The Blue Tooth: I started off loving this purely on the grounds of Cambridge nostalgia, as Liz Shaw returns to her alma mater to sort out certain strange goings on (promising, in the framing narrative, to explain why she left UNIT). Certainly the portrayal of the University Dental Service on Trumpington Street as a place of horror, pain and fear was still perfectly accurate from my time there, twenty years after Liz Shaw. I also liked the continuity of the Cybermen being a legacy of the failed Invasion. But I went off it in the end: Liz, one of the really brainy Doctor Who companions, ends up being all fainting and unconscious and having to be rescued, and Caroline John does not really succeed in doing the voices of the Third Doctor and the Brigadier especially well. This was in the end my least favourite of the four, though perhaps a non-Cantabrian listener will have fewer dashed expectations than I did.
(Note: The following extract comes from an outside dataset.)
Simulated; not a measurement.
{"formula": "Ba10N5ClF4", "space_group": "R-3m", "property": "Bader charges", "method": {"name": "r²SCAN, with Bader's analysis of the density", "program": "our DFT code", "known_error": "In our tests on over 100 crystals, our DFT code's and VASP's mean charges of an element differed by 0.01 e in the median, and by about 0.3 e at most, in perchlorates, where our DFT code's match a calculation with all the electrons."}, "notes": ["A Bader charge is not an oxidation state: in a salt it's usually smaller, and in an alloy it also counts how the atoms share the space.", "Our own script averages the atoms' charges, and gives any maximum of the density on a bond between two like atoms of a non-metal or metalloid to those atoms.", "The remaining notes are on the crystal's structure and ground state.", "The gap in r²SCAN is typically 20 to 30% too narrow, by our tests."], "structure": {"cell": {"a": 4.016, "c": 102.478}, "sites": [["Ba", "6c", 0, 0, 0.0498], ["Ba", "6c", 0, 0, 0.1435], ["Ba", "6c", 0, 0, 0.2543], ["Ba", "6c", 0, 0, 0.348], ["Ba", "6c", 0, 0, 0.4476], ["N", "3a", 0, 0, 0], ["N", "6c", 0, 0, 0.2044], ["N", "6c", 0, 0, 0.3978], ["Cl", "3b", 0, 0, 0.5], ["F", "6c", 0, 0, 0.0967], ["F", "6c", 0, 0, 0.3011]], "relaxed_in": "r²SCAN", "starting_structure": "a guess, made by putting other elements into another crystal's structure, and relaxing or resizing it with learned potentials"}, "values": {"mean_charges_e": {"Ba": 1.37, "N": -1.86, "Cl": -0.85, "F": -0.9}, "mean_basin_volumes_Å3": {"Ba": 27.2, "N": 20.8, "Cl": 33.0, "F": 17.1}}, "ground_state": {"method": "r²SCAN", "program": "our DFT code", "energy_above_hull_meV_per_atom": 1, "magnetic_order": "none"}, "run_times": {"this_property": ["Our DFT code, r²SCAN single point with Bader charges (20 atoms, 100 k-points): 40 s on 4 vCPUs (Intel Xeon)."]}}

The Beautiful People is set mainly in a health club, which will definitely appeal to those like me who often listen to Doctor Who while on the exercise machines in the gym. It’s a rather slight plot, not awfully dissimilar from The Leisure Hive (of the same era). Lalla Ward does a great job of it, though. My biggest gripe has nothing to do with either writing or acting: it is that the four episodes are very uneven in length – 25 minutes, then 18, then 12 and 12 again, with a couple more moments that sounded like they might have been potential episode endings in the middle. That’s just poor pacing, and leaves the listener (or at least this listener) thrown off balance.

But anyway, in all cases the fun outweighs the annoyances, and they are all worth adding to your library.